1902: Chinese Exclusion Act is extended for ten more years

1906: A major earthquake and fire in San Francisco destroys local records making way for Chinese ‘paper sons’ to immigrate to the US

1910: US Supreme Court extends the 1870 Naturalization Act to other Asians making them all ineligible for citizenship

1911: Chinese men in US cut off their queues after a revolt in China

1916: In Los Angeles, David Jung opens a noodle shop selling ‘message cookies’ we now know as ‘fortune cookies’
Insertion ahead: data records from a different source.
DFT results

| formula | symmetry | system | measured | functional | remark | result |
|---|---|---|---|---|---|---|
| orthorhombic inverse perovskite Ca3GeO | Pnma | - | Ca3GeO (Imma): optical gap = 0.8 eV (from a Tauc plot for a direct gap, at room temperature, by diffuse reflectance, on a pressed powder) | DFT-HSE06 | - | computed direct band gap 0.68 eV; D_calc 3.30 g/cc; signed distance to the hull of all other phases (positive above) -14 meV atom⁻¹ |
| Zr4RaS8 | R3m | - | - | DFT-r2SCAN | - | E_form -1.94 eV per atom |
| GaMg2 | P-62m | - | GaMg2 (P-62c): density = 3.25 g/cm³ (single crystal, X-ray density) | DFT-r2SCAN | - | D_calc 3.32 g/cc; signed distance to the hull of all other phases (positive above) -4 meV atom⁻¹; energy of cohesion 2.24 eV per atom; total DOS at the Fermi energy 0.30 per eV per atom |
| Tl2SiS3 | P-1 | - | - | DFT-r2SCAN | - | average volume per atom 27.2 Å^3/atom |
| Cu2ZrMg | Fm-3m | - | - | DFT-r2SCAN | - | total magnetic moment per atom 0.00 μB/atom |
| Mg2Ba2SeS3 | Cm | - | - | r2SCAN+rVV10 | without LO-TO splitting | top zone-centre optical mode 408 cm^-1 |
| UTc2Si | Fm-3m | - | - | DFT-r2SCAN | - | max. atomic moment 1.33 μ_B; saturation magnetisation μ_0M_s 0.00 T; absolute value of the spin polarization at E_F 0.0 %; ferromagnetic stabilization energy relative to the lowest competing magnetic order -58.1 meV per magnetic atom |
| Ga3PdSr | Cmcm | - | - | DFT-r2SCAN | - | total magnetic moment per atom 0.00 μB/atom |
| Sc3BN | P3m1 | - | - | isotropic Eliashberg theory in PBEsol | - | superconducting transition temperature from isotropic Eliashberg theory 2.6 K |
| CsAs4O6Cl | P6/mmm | - | - | DFT-HSE06 | - | computed direct band gap 4.86 eV |
| Au11Pt4K3 | P6/mmm | - | - | DFT-r2SCAN | - | E_form -0.15 eV per atom |
| V2Ru | I4/mmm | - | - | DFT-r2SCAN | - | electrical resistivity at 300 K 11.3 uOhm cm |
| IrReB4 | P-6m2 | - | - | DFT-r2SCAN | - | total magnetic moment per atom 0.00 μB/atom |
| IrSc2Li | Fm-3m | - | - | DFT-r2SCAN | - | E_form -0.69 eV per atom |
| ZnMnCaP2 | P3m1 | - | - | DFT-r2SCAN | - | D_calc 3.84 g/cc; signed distance to the hull of all other phases (positive above) 5 meV atom⁻¹; energy of cohesion 3.62 eV per atom |
| orthorhombic MgSiN2 | - | - | band gap = 5.6 eV (X-ray emission and absorption) | DD-r2SCANH | - | computed band gap 6.60 eV |
| TaLiS2 | P63/mmc | temperature: 300 | - | Boltzmann equation in PET-MAD, on a structure that the potential relaxed and DFT didn't | - | κ_C/(κ_P + κ_C) at 300 K (phonon BTE, ML potential) 2 %; fraction of the scattering of heat-carrying phonons arising from four-phonon (4ph) processes at 300 K in a Boltzmann transport calculation with a machine learning interatomic potential (MLIP) 17 %; MFP below which phonons contribute 50% of κ_lat at 300 K (ML potential, BTE) 23.6 nm |
| BaK2P2 | P63/mmc | temperature: 300 | - | Boltzmann equation in PET-MAD, on a structure that the potential relaxed and DFT didn't | - | isotropic average of the lattice thermal conductivity κ_l at 300 K from MLP-based BTE calculations 2.72 W/(m·K); MLIP-BTE lattice thermal conductivity κ_L in the best-conducting direction at 300 K 3.13 W/(m·K); lowest directional lattice thermal conductivity at 300 K from the Boltzmann transport equation with a machine-learning interatomic potential 1.90 W/(m·K); MLIP-based Boltzmann-transport lattice thermal conductivity anisotropy (highest/lowest direction) at 300 K 1.65; average lattice thermal conductivity without isotope scattering at 300 K from the Boltzmann transport equation with a machine-learned interatomic potential 2.73 W/(m·K); MLIP-predicted mean relative line width of the phonon modes at 300 K from the Peierls-Boltzmann equation 3.2 % |
| LuI2Br | C2/m | - | - | r2SCAN+rVV10 | - | conduction-band density of states effective mass 2.17 m_e; m*_e along the lightest axis 0.76 m_e; maximum directional electron effective mass 1.69 m_e; energy of the next band above the CBM at the same k-point, relative to the CBM 0.43 eV; density of states effective mass of holes m_dh 1.10 m_e; hole effective mass in the lightest direction 0.56 m_e |
| W2Sr3O9 | C2/c | - | - | DFT-r2SCAN | - | D_calc 7.10 g/cc; energy of cohesion 6.27 eV per atom |
| Na3ScB2O6 | P-1 | - | - | DFT-r2SCAN | - | static ε_r 9.6 |
| zircon-type VHoO4 | - | - | - | DFT-r2SCAN | - | E_form -3.32 eV per atom |
| In7Pd2Pr | I4/mmm | - | - | r2SCAN+rVV10 | - | D_calc 8.33 g/cc; signed distance to the hull of all other phases (positive above) -5 meV atom⁻¹; total DOS at the Fermi energy 0.29 per eV per atom |
| Tl5Sr | P-62m | - | - | DFT-r2SCAN | - | hyperbolic bandwidth 0.00 eV; chroma 2; CIELAB L* 91; CIELAB red–green component 0.00; color coordinate b* 2; minimum plasma energy over polarizations 4.89 eV |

DFT results

r²SCAN run on K4PdP2O8 (C2/m) finished: mean Bader atomic volume of potassium = 19.9 Å3, mean Bader atomic volume of palladium = 22.7 Å3, mean Bader atomic volume of phosphorus = 2.9 Å3, mean Bader atomic volume of oxygen = 17.8 Å3
r²SCAN+U run on HfPtMnO6 (P4_2nm) finished: mean Bader atomic volume of manganese = 6.8 Å3, mean Bader atomic volume of platinum = 12.5 Å3, mean Bader atomic volume of hafnium = 9.7 Å3, mean Bader atomic volume of oxygen = 11.6 Å3
r²SCAN+rVV10 run on La2TeI2 (R-3m) finished: mean Bader atomic volume of lanthanum = 24.9 Å3, mean Bader atomic volume of tellurium = 41.6 Å3, mean Bader atomic volume of iodine = 50.4 Å3
r²SCAN run on AlGa2V8 (C2/m) finished: mean Bader atomic volume of vanadium = 13.1 Å3, mean Bader atomic volume of gallium = 17.3 Å3, mean Bader atomic volume of aluminum = 13.9 Å3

1918: Servicemen of Asian ancestry who served in World War get the right of naturalization

1920s: Anna May Wong is first Chinese-American Hollywood film actress

1922: La Choy Food Products is founded in Detroit ; it sells many Chinese canned and packaged staples

1924: All Asian immigrants excluded from US by law are now denied citizenship and prevented from marrying Caucasians and/or owning land in US

1925: Warring tongs in many Chinatown regions in US declare a truce

1933: Chinese Hand Laundry Alliance organized in NY responds to discriminatory regulations imposed on their industry

1938: One hundred fifty Chinese women garment workers strike against the National Dollar stores, almost all of which are owned by the Chinese

1940: Angel Island Immigration Station closed by the US government

1943: Congress repeals all Chinese exclusion laws, and ssys that only one hundred and five Chinese can immigrate to US each year 1945: Publication of How to Cook and Eat in Chinese by Buwei Yang Chao is the first English-language Chinese cookbook to use the term: stir-fry

1947: Amendment to 1945 War Brides Act does allow Chinese veterans in US military to bring their brides to US; Jeno F. Paulucci, an Italian-American, starts Chun King in Grand Rapids MN and in weeks sells three hundred cases of chow mein daily

1957: Cecilia Chiang opens the first Authentic Mandarin restaurant in San Francisco

1959: Hiram Fong is the first Chinese-American senator elected to represent Hawaii

1965: US government abolishes restrictive quotas based on race or nationality so the Chinese-American population nearly doubles between 1960 and 1970

1967: Shun Lee Palace opens in New York as the first Sichuan and Yang Chow restaurant in the US

1971: Roots is the first textbook published for Asian-American studies classes

1972: President Nixon visits China; and opens way for Chinese-Americans to visit their homeland for the first time in twenty-two years

1982: Yan Can Cook, a Chinese celebrity cooking TV program debuts in the US

1978: Yale University student, Maya Lin, designs the Vietnam Veterans Memorial in Washington DC

1979: President Carter declares one week in May as Asian Pacific American Heritage Week; eleven years Later, president Bush extends it to a one month-long celebration

1992: Chinese Restaurant News estimates there are thirty thousand purveyors of Chinese food in the US

1993: Amy Tan’s novel, The Joy Luck Club is developed into a major Hollywood movie

1999: US Census says more than three million Chinese now live in US and are about one percent of its total population.

2012: Donation initiated of English-language Chinese cookbooks to Stony Brook University; by 2020 there are more than five thousand there each with a complete citation, an annotation, too, all with computer access from anywhere in the world, and available to be seen there by appointment.